SUPPLIED PASSAGE »
——

The best part of the Cannes Film Festival s guessing the drama behind the scenes. “Was it a love fest or was blood splattered on the walls and the carpets?” a journalist asked the jury about their selection process for the awards, announced Sunday night.
Jury president Pedro Almodóvar was clear that the bonhomie exhibited by this jury (including Jessica Chastain and Will Smith) on the red carpet was real and said they were very democratic in making their choices. This was clear from their selection of The Square and 120 Beats Per Minute, respectively, for the Palme d’Or top prize and the runner-up Grand Prix; these were films liked by many and hated by few. Another film,Loveless, was more divisive, with some naming it the front-runner for the Palme while others (including, ahem, this critic) detested the overly controlled filmmaking and mild misogyny.
Could this have been one of the movies that Chastain took a jab at in the post-awards press conference? She had a fascinating response to a question about the female filmmakers awarded (including Sofia Coppola named as best director for The Beguiled,only the second woman to win and the first in 56 years). Chastain said:
“The one thing I really took away from this experience is how the world views women, from the female characters that I saw represented on screen. And it was quite disturbing to me, to be honest. There are some exceptions. But for the most part, I was surprised with the representation of female characters on screen in these films. And I do hope when we include more female storytellers, we will have more of the women that I recognize in my day-to-day life.”
“A couple of black folks wouldn’t hurt none for next year, either,” interjected Will Smith.
A scene from Léonor Serraille's Jeune Femme, which premiered at the 2017 Cannes Film Festival.
Another female filmmaker honored with an award was Lynne Ramsay, who won best screenplay for You Were Never Really Here, the internal noir about trauma and systematic abuses of power by men, with Joaquin Phoenix (also awarded Best Actor) as an off-the-books detective. This was the last competition film and the first one to be divisive in a way that indicates its quality. I was stunned after the last credits and remained in my seat, processing the intensity. But there was an isolated boo in my screening. A few boos is often the mark of Cannes films that become classics, maybe even more consistently than the winner of the Palme d’Or.

——

WHAT YOU SHOULD DO »
Use the passage about the Cannes Film Festival awards to answer these short questions.
(a) Who was the jury president?
(b) For which film was Sofia Coppola named best director?
(c) Which award did Lynne Ramsay win for You Were Never Really Here?

——

Estimates, from a fitted model

For each compound: ML-estimated volume per atom [Å³]; ML-estimated formation enthalpy [eV per atom]; ML-estimated hardness [GPa]; ML-estimated tensile modulus [gigapascals]
Fe2Mn3O26Sb6Te3 13.11, -1.57, 5.8, 110
SrH6C6Br2N2O 13.63, -0.44, 1.37, 18.1
Ba3O6PtZn 15.50, -2.24, 6.1, 123
sodium rubidium bismuth oxide Na10Rb5Bi10O29 16.26, -1.42, 2.54, 69
BaF6O2 [No. 206] 15.31, -1.34, 1.11, 22.2
yttrium zirconium carbide Y3ZrC4 [No. 65] 15.43, -0.66, 10.8, 205
Br6FeK5O13P5 19.73, -2.18, 2.15, 32.2
MgZnAu2 16.44, -0.42, 2.15, 88
As2Cs4Cu7 27.5, -0.21, 1.96, 29.6
C7H5ISTaO2 14.56, -0.32, 2.24, 18.0
C8H20Cl4Te2Sn 12.73, -0.17, 1.14, 13.1
rubidium potassium iridium fluoride Rb0.04K1.96IrF6 15.07, -2.39, 2.26, 35.5
cesium hafnium sulfide Cs2Hf2S9 27.3, -1.29, 1.96, 35.9
calcium bismuth telluride CaBiTe3 33.1, -0.77, 1.01, 46.6
KCr0.05B2.95O5 12.17, -2.63, 6.4, 65
CuNa5O2Se 19.64, -1.33, 1.98, 45.4
CsMn2O 21.4, -1.03, 3.17, 52
Co6Re2Pt21 14.27, -0.07, 2.60, 252
Ce3MnBr3 30.1, -1.46, 1.88, 42.7
PH6C6BrO3 11.88, -0.38, 1.40, 15.4
MnCo1.01Fe0.99O4 10.52, -1.73, 8.1, 154
tantalum antimonide Ta3Sb7 22.6, -0.23, 4.79, 176
CoEu0.76Bi0.24C3O3 16.85, -1.13, 4.88, 49.9
EuMgB5O10 9.11, -2.94, 14.1, 225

——

PROBLEM SOLUTION »
(a) Pedro Almodóvar
(b) The Beguiled
(c) Best screenplay